Mapping the Archive: 23 Years of Prix Ars Electronica

This exhibition is discussed on infosthetics in an overview post and more detailed here.

On the occasion of the 30th anniversary of ars electronica, Ludwig Boltzmann Institute for Media.Art.Research. and the Ars Electronica teamed up for a review of the history of the festival. The history lounge exhibition features not only highlights from 3 decades of media art, but also an impressive 10m by 3m print with visualizations characterizing the "ars world".

poster overview

The huge poster at one glance: a 3m x 10m wallpaper

The Ars Electronica archive is examined on three different levels: at first a quantitative analysis of the entries at large since 1987, then the jury process as a social network analysis, and finally the winning projects in their art historic conceptualization.

Submissions

X by Y by Moritz Stefaner visualizes all submissions to the prix ars electronica, from the early beginnings in 1987 up to 2009. The goal is to characterize the "ars world" in quantititive terms. A series of diagrams groups and juxtaposes the submissions by years, categories, prizes and countries. The graphics are composed of little dots (each representing a single submission) to provide a visual scale for the statistical statements and thematize the relation of the totality and the individual.

X by Y

X by Y

Jury Process

Media Art as Social Process by Dietmar Offenhuber and Gerhard Dirmoser examines the social networks behind the prix ars electronica: "Each year a combination of new and recurrent jury members meet to identify the winning projects. Often the awarded artists from the previous year are invited as jury members. A social network has evolved over the years, which is here on display."

semaspace

timeline

Furthermore the jury writes a statement for each winning project. Over the years, these statements have been growing into a large collection of texts. Each of them is visualized by Jaume Nualart as a texty: small visualizations showing strcuture, length and topics of a text at a glance.

texty

Proxemantics, also by Jaume Nualart generates a network of the keywords of all the Prix Ars Electronica jury statements. It uses the structure of texts (sentences, paragraphs, etc.) to harvest semantic relationships between annotations based on their spatial proximity. Is it possible to extract semantic meaning from a text’s linguistic code?

proxemantics

Winners

In the "winners" section of the poster, the Prix Landscape Interactive Art by Evelyn Münster shows all works that have been awarded in the category of „Interactive Art“ since its inception in 1990 up until 2009. The proximity of two works represents its similarity. The terms that are assigned to a work are symbolized by petals, whereas each term has a unique shape. When several terms are applied, the combination of petals results in an individual profile for each work. The Color Saturation communicates the year of production of a piece: older pieces are represented in a lighter shade.

landscape

This network shows an excerpt from the thesaurus of electronic media art by Gerhard Dirmoser, in which the winning projects of the Prix Ars Electronica are contextualized in their art historic environment.
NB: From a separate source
DFT results

Task: estimate the RPBE result for the Σ29 (423)[11-2] symmetric tilt grain boundary in fcc Ir (remark: the same calculation in r2SCAN missed its lab check).
Answer: σ_GB (grain boundary energy) 1.445 J m⁻²

Q: What does r2SCAN give for the Σ77 (8-23)[11-2] symmetric tilt grain boundary in fcc Cu (remark: this method missed its lab check)?
A: The grain boundary formation energy is 0.806 J m⁻² and the area-normalised excess volume is 0.17 Å.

Represented is the area of "digital performance" – based on terms from the theoretical publication of the same title by Steve Dixon. Although this topic is not actually a category of the Prix Ars Electronica, it highlights overall aspects that the various categories have in common.

dirmoser

On display are all persons who have been submitting for the Prix Ars Electronica more than once or who have been awarded at least one time. Genres have been coded with single letters, however they are not identically with the Prix categories; e. g. N represents all net-based categories. The individual persons are concentrated to clusters according to their "similarity", which means a similar behavior in the way they submit to categories as well as public presence (number of citations in publications and other relevant media).